Hello again from Jack and Jill in WA. As we look back through the diary it is great to be able to assure you that, no matter how many prospectors come and go around the old mining centres, no one gets all the gold!
When we last wrote, we had just set up our first camp, and spent a few hours swinging the detectors. Jill was still to unearth her first nugget.
This was not the first visit to this site, and we were quite surprised how many more small nuggets could be retrieved now with the latest Minelab GPX 5000 metal detectors. Over the years we have traded up each time a new machine was released. We have never been disappointed in the upgrade and have always been able to find enough gold to cover the changeover cost. However, we know that not everyone has the same experience – there are so many factors influencing success – learning to master your detector, the amount of time you spend on the goldfields, using an appropriate coil for the situation, recognizing potential auriferous ground, and an element of sheer good luck! For us, each day produced something yellow, with the best daily tally being 25 “sub grammers” and a 6 gram nugget for Jill being the best find for that location. Incidentally, our friend camping in the same area dug down 35 cm for a half ounce piece we had missed amongst some of the small bits.

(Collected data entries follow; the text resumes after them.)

BaBiO<sub>2</sub>Cl (Cmcm), under biaxial strain of +2% in the (001) plane; LDA (remark: doubtful); harmonic mean of the directional hole effective masses: 2.769 m_e
InGa<sub>4</sub>P<sub>5</sub> (R3m); SCAN; harmonic mean of the directional hole effective masses: 0.274 m_e
Al<sub>2</sub>BP<sub>3</sub> (P3m1), with the lattice vectors of Ga<sub>2</sub>BP<sub>3</sub>; r²SCAN; harmonic mean of the directional hole effective masses: 0.350 m_e
SiGe (C2/m), ε<sub>biax</sub> = +1.5% in the (100) plane, all other strains zero; GLLB-SC; harmonic mean of the directional hole effective masses: 0.133 m_e
Sn2CdS3 (P-3m1); mBJ; harmonic mean of the directional hole effective masses: 0.431 m_e
La2TaNbO8 (P2), +0.5% uniaxial strain along [001]; GGA-PBEsol; harmonic mean of the directional hole effective masses: 1.884 m_e; strain energy: 0.154 meV/atom; longitudinal stress in uniaxial tension (+) or compression (−): 0.907 GPa
rorisite (CaFCl), under biaxial strain of +1.2% in the (100) plane; GGA-PBE (remark: doubtful); harmonic mean of the directional hole effective masses: 5.977 m_e
Mg2GeSiO6 (R3); GGA-PBE; harmonic mean of the directional hole effective masses: 2.272 m_e
Ag2PbO2 (C2/c), -3% uniaxial strain along [100], other dimensions held; GGA-PBE (remark: doubtful); harmonic mean of the directional hole effective masses: 0.933 m_e
ZrTiO4 (Pmma), +1.5% uniaxial strain along [010]; r²SCAN; harmonic mean of the directional hole effective masses: 1.756 m_e
InBAlN<sub>3</sub> (P2<sub>1</sub>); r²SCAN; harmonic mean of the directional hole effective masses: 0.953 m_e
HfZr<sub>2</sub>TiO<sub>8</sub> (Cm); GGA-PBE; harmonic mean of the directional hole effective masses: 3.572 m_e
cubic perovskite PbSnO<sub>3</sub> (Pm-3m); GGA-PBE (remark: doubtful); harmonic mean of the directional hole effective masses: 1.446 m_e
AlGa2N3 (Cc), -1.5% uniaxial strain along [100], other dimensions held; GGA-PBEsol; harmonic mean of the directional hole effective masses: 0.517 m_e; strain energy: 3.049 meV/atom; longitudinal stress in uniaxial tension (+) or compression (−): -5.748 GPa
Hf3TiSe8, sheet, +1% uniaxial strain in its plane, at right angles to a shortest lattice vector; GGA-PBE (remark: doubtful: the gap is so narrow that the bands may be inverted); harmonic mean of the directional hole effective masses: 0.150 m_e
SnSi<sub>4</sub>C<sub>5</sub> (R3m); GGA-PBEsol; harmonic mean of the directional hole effective masses: 0.602 m_e
GeSi<sub>2</sub>S<sub>6</sub> (C222); GGA-PBE (remark: doubtful); harmonic mean of the directional hole effective masses: 1.102 m_e
Al<sub>3</sub>B<sub>5</sub>N<sub>8</sub> (Cm), +2% axial strain in the [100] direction; r²SCAN (remark: doubtful); harmonic mean of the directional hole effective masses: 0.770 m_e
ScCu<sub>2</sub>GaO<sub>4</sub> (P-3m1), under biaxial strain of -3% in the (0001) plane; PBEsol+U (remark: doubtful); harmonic mean of the directional hole effective masses: 1.458 m_e
InNbO<sub>4</sub> (Cmmm), under biaxial strain of -1% in the (001) plane; LDA; harmonic mean of the directional hole effective masses: 1.909 m_e; strain energy: 2.546 meV/atom; mean in-plane stress (negative in compression): -3.358 GPa
Cs<sub>2</sub>Ge<sub>2</sub>Cl<sub>3</sub>Br<sub>3</sub> (P4mm), with the lattice vectors of Cs<sub>2</sub>Sn<sub>2</sub>Cl<sub>3</sub>Br<sub>3</sub>; GGA-PBEsol; harmonic mean of the directional hole effective masses: 0.153 m_e
InAlN<sub>2</sub> (Cm); revTPSS; harmonic mean of the directional hole effective masses: 0.401 m_e
SnGe<sub>5</sub>N<sub>8</sub> (R-3m); r2SCAN+rVV10 (remark: doubtful); harmonic mean of the directional hole effective masses: 0.798 m_e
B1 CsCl; GGA-PBEsol (remark: doubtful); harmonic mean of the directional hole effective masses: 1.797 m_e
Ga<sub>5</sub>P<sub>3</sub>As<sub>2</sub> (R3m), -4.5% axial strain in the [1-100] direction; vdW-DF2; harmonic mean of the directional hole effective masses: 0.135 m_e
Bi<sub>2</sub>S<sub>3</sub>, ultrathin sheet; GGA-PBEsol (remark: doubtful: two programs disagree under PBEsol); harmonic mean of the directional hole effective masses: 0.600 m_e
LiBiV<sub>4</sub>O<sub>12</sub> (P-1), at p = 7.5 GPa; LDA+U (remark: doubtful); harmonic mean of the directional hole effective masses: 0.795 m_e
Sn3SSe5, sheet; r²SCAN; harmonic mean of the directional hole effective masses: 0.404 m_e
LiBiSn<sub>2</sub>O<sub>6</sub> (R3), at p = 8 GPa; SCAN; harmonic mean of the directional hole effective masses: 1.583 m_e
scheelite SrWO<sub>4</sub>, +1.2% axial strain in the [001] direction; GGA-PBEsol; harmonic mean of the directional hole effective masses: 2.401 m_e; strain energy: 0.431 meV/atom; longitudinal stress in uniaxial tension (+) or compression (−): 0.993 GPa
ZrTi<sub>3</sub>O<sub>8</sub> (Immm), ε<sub>biax</sub> = +2% in the (001) plane, all other strains zero; GGA-PBEsol; harmonic mean of the directional hole effective masses: 2.350 m_e; strain energy: 15.80 meV/atom; mean in-plane stress (negative in compression): 11.50 GPa
monoclinic HfO<sub>2</sub> (P2<sub>1</sub>/c), under biaxial strain of +2.4% in the (001) plane; GGA-PBE (remark: doubtful); harmonic mean of the directional hole effective masses: 2.417 m_e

beta-Si3N4, O_N, lowest-energy configuration for each charge state; r2SCAN (remark: not checked against measurements); relaxation volume at charge +1, Fermi level at the top of the valence band -1.2 Å³; relaxation volume of the defect with charge +1, electron chemical potential at the CBM 1.2 Å³; change in formation energy per unit tensile biaxial strain in the (001) plane for charge state +1 with the Fermi level at the valence band maximum 29 meV/%; ∂E_form/∂ε for [100] uniaxial loading with free lateral relaxation, tensile strain positive, charge +1, Fermi energy at the VBM 9 meV/%
monoclinic ZrO2 (P2_1/c, #14), In_i, at the global minimum of its migration energy profile; HSE06 (remark: a rival form or path lies close; not checked against measurements); relaxation volume at charge +3, Fermi level at the top of the valence band 15.4 Å³; relaxation volume of the defect with charge +3, electron chemical potential at the CBM 13.6 Å³
Rh2Si (Pnma), interstitial Si; r2SCAN (remark: a host atom left its site as it relaxed; may depend on the cell's size); point-defect relaxation volume from a 192-site supercell calculation 19.7 Å³; shortest defect–Rh distance 2.10 Å; Bader charge on the Si point-defect atom 1.52 e
body-centered cubic Ta, v_Ta–Au_Ta pair, at the global minimum of its migration energy profile; r2SCAN (remark: the same calculation in PBEsol missed its lab check); relaxation volume ΔV_rel -9.9 Å³
Si, Mo_i, lowest-energy configuration for each charge state; DD-r2SCAN; Ω_rel at q = 0 3.0 Å³; formation energy sensitivity to equibiaxial tensile strain in the (001) plane for the defect with charge 0, ∂E_form/∂ε -24 meV/%; strain derivative of the defect formation energy under uniaxial tension along [110], charge state 0 -11 meV/%
Nb, B_i, at the global minimum of its migration energy profile; RPBE (remark: the same calculation in PBEsol missed its lab check); relaxation volume ΔV_rel 11.2 Å³
4H-SiC, Os_Si, lowest-energy configuration for each charge state; DD-r2SCAN (remark: not checked against measurements); relaxation volume at charge +1, Fermi level at the top of the valence band 5.6 Å³; relaxation volume of the defect with charge +1, electron chemical potential at the CBM 6.1 Å³; change in formation energy per unit tensile biaxial strain in the (001) plane for charge state +1 with the Fermi level at the valence band maximum -199 meV/%; dE_f/dε for uniaxial stress ∥ [100] (ε > 0 in tension, q = +1, EF = E_VBM, min. over orientations) -84 meV/%; upper limit over orientations of the formation energy vs. tensile strain slope, uniaxial stress along [100], charge +1, Fermi energy at the valence band edge -70 meV/%
alpha-quartz SiO2 (P3221), Ag on Si's site, in its lowest form at each charge; DD-r2SCAN (remark: depends on the cell's size; not checked against measurements); relaxation volume at charge -1, Fermi level at the top of the valence band 34.0 Å³; relaxation volume of the defect with charge -1, electron chemical potential at the CBM 13.3 Å³; change in formation energy per unit tensile biaxial strain in the (001) plane for charge state -1 with the Fermi level at the valence band maximum -104 meV/%; dE_f/dε for uniaxial stress ∥ [100] (ε > 0 in tension, q = -1, EF = E_VBM, min. over orientations) -49 meV/%; upper limit over orientations of the formation energy vs. tensile strain slope, uniaxial stress along [100], charge -1, Fermi energy at the valence band edge -36 meV/%
hexagonal La2O3 (P-3m1), F on O's site next to a vacancy of La, in its lowest form at each charge; r2SCAN (remark: not checked against measurements); relaxation volume at charge -2, Fermi level at the top of the valence band 6.5 Å³; relaxation volume of the defect with charge -2, electron chemical potential at the CBM 5.9 Å³; change in formation energy per unit tensile biaxial strain in the (001) plane for charge state -2 with the Fermi level at the valence band maximum -126 meV/%; dE_f/dε for uniaxial stress ∥ [100] (ε > 0 in tension, q = -2, EF = E_VBM, min. over orientations) -28 meV/%; upper limit over orientations of the formation energy vs. tensile strain slope, uniaxial stress along [100], charge -2, Fermi energy at the valence band edge -16 meV/%
GaP (F-43m, #216), In_Ga at the (111) intrinsic stacking fault, defect charge of 0; r2SCAN (VASP); defect relaxation volume away from the fault, in the bulk-like region 9.4 Å³
monoclinic HfO2 (P2_1/c), Tc substitutional on Hf, lowest-energy configuration for each charge state; HSE06 (remark: not checked against measurements); relaxation volume at charge +1, Fermi level at the top of the valence band -6.0 Å³; relaxation volume of the defect with charge +1, electron chemical potential at the CBM -5.9 Å³
Ag, v_Ag–Ti_Ag pair, at the global minimum of its migration energy profile; RPBE (remark: a rival form or path lies close; the same calculation in PBEsol missed its lab check); relaxation volume ΔV_rel -5.1 Å³
HfSiO4 (I4_1/amd, #141), F_i, at the global minimum of its migration energy profile; PBEsol (remark: a rival form or path lies close; not checked against measurements); relaxation volume at charge +1, Fermi level at the top of the valence band 8.0 Å³; relaxation volume of the defect with charge +1, electron chemical potential at the CBM 11.7 Å³
cubic Y2O3 (Ia-3, #206), H_i–N_O pair, lowest-energy configuration for each charge state; HSE06 (remark: not checked against measurements); Ω_rel at q = 0 3.6 Å³; biaxial strain coefficient of the defect formation energy ((001) plane, tensile positive), lowest value over all orientations, charge state 0 -50 meV/%; largest (most positive or least negative) strain derivative of the formation energy among defect orientations, (001) biaxial tension, q = 0 -11 meV/%; strain sensitivity of the defect formation energy under [110] uniaxial tensile stress, signed minimum over orientations (q = 0) -41 meV/%; highest slope of formation energy vs. tensile strain among defect orientations, uniaxial stress along [110], charge 0 7 meV/%
W (Im-3m), interstitial B, in the lowest form on its migration path; RPBE (remark: the same calculation in PBEsol missed its lab check); relaxation volume ΔV_rel 9.9 Å³
TiN (Fm-3m, #225), He bound to the N vacancy, 3 Ti and 3 N around the helium atom; r2SCAN (remark: rough, from a coarse k-mesh); relaxation volume ΔV_rel 4.2 Å³
hcp Co (P6_3/mmc, #194), Sb_Co; RPBE (remark: this method missed its lab check); relaxation volume ΔV_rel 8.8 Å³; rate of change of formation energy with (001) in-plane biaxial tensile strain -146 meV/%; strain coefficient of the formation energy for uniaxial stress along [100], tension positive -41 meV/%
zinc blende SiGe, N_Si, atomically ordered alloy, global-minimum geometry for each charge state q; HSE06 (remark: the same atoms are lower as another defect; not checked against measurements); relaxation volume at charge -1, Fermi level at the top of the valence band -17.9 Å³; relaxation volume of the defect with charge -1, electron chemical potential at the CBM -15.1 Å³; change in formation energy per unit tensile biaxial strain in the (001) plane for charge state -1 with the Fermi level at the valence band maximum 123 meV/%; dE_f/dε for uniaxial stress ∥ [110] (ε > 0 in tension, q = -1, EF = E_VBM, min. over orientations) -10 meV/%; upper limit over orientations of the formation energy vs. tensile strain slope, uniaxial stress along [110], charge -1, Fermi energy at the valence band edge 128 meV/%
monoclinic Ga2O3, Y_Ga, lowest-energy configuration for each charge state; r2SCAN (remark: not checked against measurements); Ω_rel at q = 0 12.9 Å³; formation energy sensitivity to equibiaxial tensile strain in the (001) plane for the defect with charge 0, ∂E_form/∂ε -231 meV/%; strain derivative of the defect formation energy under uniaxial tension along [100], charge state 0 -46 meV/%
diamond (C), B_C–Al_C pair, lowest-energy configuration for each charge state; DD-r2SCAN; relaxation volume at charge +1, Fermi level at the top of the valence band 10.5 Å³; relaxation volume of the defect with charge +1, electron chemical potential at the CBM 11.3 Å³; lower bound over defect orientations of the formation energy change per unit tensile biaxial strain in the (001) plane, charge +1, Fermi level at VBM -594 meV/%; max. slope of formation energy vs. (001) biaxial tensile strain across orientational variants of the defect, q = +1, EF = VBM -523 meV/%; dE_f/dε for uniaxial stress ∥ [110] (ε > 0 in tension, q = +1, EF = E_VBM, min. over orientations) -362 meV/%; upper limit over orientations of the formation energy vs. tensile strain slope, uniaxial stress along [110], charge +1, Fermi energy at the valence band edge -226 meV/%
Mo, v_Mo–Cu_Mo pair, at the global minimum of its migration energy profile; RPBE (remark: the same calculation in PBEsol missed its lab check); relaxation volume ΔV_rel -8.3 Å³
alpha-Al2O3 (R-3c), interstitial H next to interstitial O, in its lowest form at each charge; DD-r2SCAN (remark: not checked against measurements); relaxation volume at charge +1, Fermi level at the top of the valence band 10.7 Å³; relaxation volume of the defect with charge +1, electron chemical potential at the CBM 18.8 Å³; change in formation energy per unit tensile biaxial strain in the (001) plane for charge state +1 with the Fermi level at the valence band maximum -236 meV/%; dE_f/dε for uniaxial stress ∥ [100] (ε > 0 in tension, q = +1, EF = E_VBM, min. over orientations) -142 meV/%; upper limit over orientations of the formation energy vs. tensile strain slope, uniaxial stress along [100], charge +1, Fermi energy at the valence band edge -11 meV/%
rock salt TiC (Fm-3m, #225), Si_C; r2SCAN (remark: not checked against measurements); relaxation volume ΔV_rel 11.0 Å³; rate of change of formation energy with (001) in-plane biaxial tensile strain -272 meV/%; strain coefficient of the formation energy for uniaxial stress along [100], tension positive -109 meV/%
Au, v_Au–Co_Au pair, at the global minimum of its migration energy profile; r2SCAN (remark: a rival form or path lies close; the same calculation in PBEsol missed its lab check); relaxation volume ΔV_rel -12.1 Å³
rutile GeO2 (P4_2/mnm, #136), N_i, at the global minimum of its migration energy profile; r2SCAN (remark: not checked against measurements); relaxation volume at charge -1, Fermi level at the top of the valence band 14.5 Å³; relaxation volume of the defect with charge -1, electron chemical potential at the CBM 6.2 Å³
CoSi (P2_13, #198), Si_i, displacing one Co atom from its lattice site; r2SCAN; point-defect relaxation volume from a 216-site supercell calculation 20.8 Å³; shortest defect–Co distance 2.04 Å; Bader charge on the Si point-defect atom 0.73 e
IrAl (Pm-3m, #221), Cl bound to the Ir vacancy, 8 Al and 1 Ir around the chlorine atom; r2SCAN (remark: the real crystal is probably full of vacancies, unlike this ideal one; rough, from a coarse k-mesh); relaxation volume ΔV_rel 7.2 Å³
InGaZnO4 (P2/m), Li on Zn's site next to N on O's site, with its cations ordered, in its lowest form at each charge; HSE06 (remark: not checked against measurements); relaxation volume at charge +3, Fermi level at the top of the valence band 14.1 Å³; relaxation volume of the defect with charge +3, electron chemical potential at the CBM 25.2 Å³
B2 RuAl, Mg_Al; r2SCAN (remark: not checked against measurements); relaxation volume ΔV_rel 2.9 Å³; rate of change of formation energy with (001) in-plane biaxial tensile strain -43 meV/%; strain coefficient of the formation energy for uniaxial stress along [100], tension positive -15 meV/%
TaC (Fm-3m, #225), N_i, most stable position, N coordination: 1 C; r2SCAN (remark: rough, from a coarse k-mesh); relaxation volume ΔV_rel 10.5 Å³
Ir, v_Ir–Pt_Ir pair, at the global minimum of its migration energy profile; RPBE (remark: the same calculation in PBEsol missed its lab check); relaxation volume ΔV_rel -4.3 Å³
ZnTe, H_i, lowest-energy configuration for each charge state; r2SCAN (remark: not checked against measurements); relaxation volume at charge +1, Fermi level at the top of the valence band 18.1 Å³; relaxation volume of the defect with charge +1, electron chemical potential at the CBM 34.3 Å³; change in formation energy per unit tensile biaxial strain in the (001) plane for charge state +1 with the Fermi level at the valence band maximum -51 meV/%; dE_f/dε for uniaxial stress ∥ [110] (ε > 0 in tension, q = +1, EF = E_VBM, min. over orientations) -31 meV/%; upper limit over orientations of the formation energy vs. tensile strain slope, uniaxial stress along [110], charge +1, Fermi energy at the valence band edge -20 meV/%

Adding to the enjoyment of our winter excursions has always been the outback scenery, and, at the second camping place, we decided to visit an advertised nature reserve, boasting outback accommodation in an old shed. However a severely eroded creek crossing presented a challenge Jack was not prepared to risk, even in a 4 wheel drive vehicle. “Plan B” soon presented itself as we explored various tracks, and came across a couple of old mineshafts and the remnants of an early miner’s camp, consisting of a fireplace and the usual paraphernalia left lying around. The surrounding area, with its gentle slopes, liberally scattered with quartz and ironstone rocks, looked likely ground for alluvial nuggets, and we decided to “swing the coil” for an hour before returning to the caravan. Except for the deep shafts, there was no evidence of gold having been found on these hills, so we were quite excited when Jill snagged a .2 gram piece in the first 10 minutes.
Although small and insignificant, it fuelled our enthusiasm, and Jack headed for the nearby creek and was soon rewarded with a number of nuggets in and around the gutter, including a 1 gram piece sitting exposed on a rock bar in the middle of the dry creek bed. Jill continued to work across the slope, regularly turning up small nuggets. The best find for the day weighed 4 grams.
This was indeed a memorable occasion!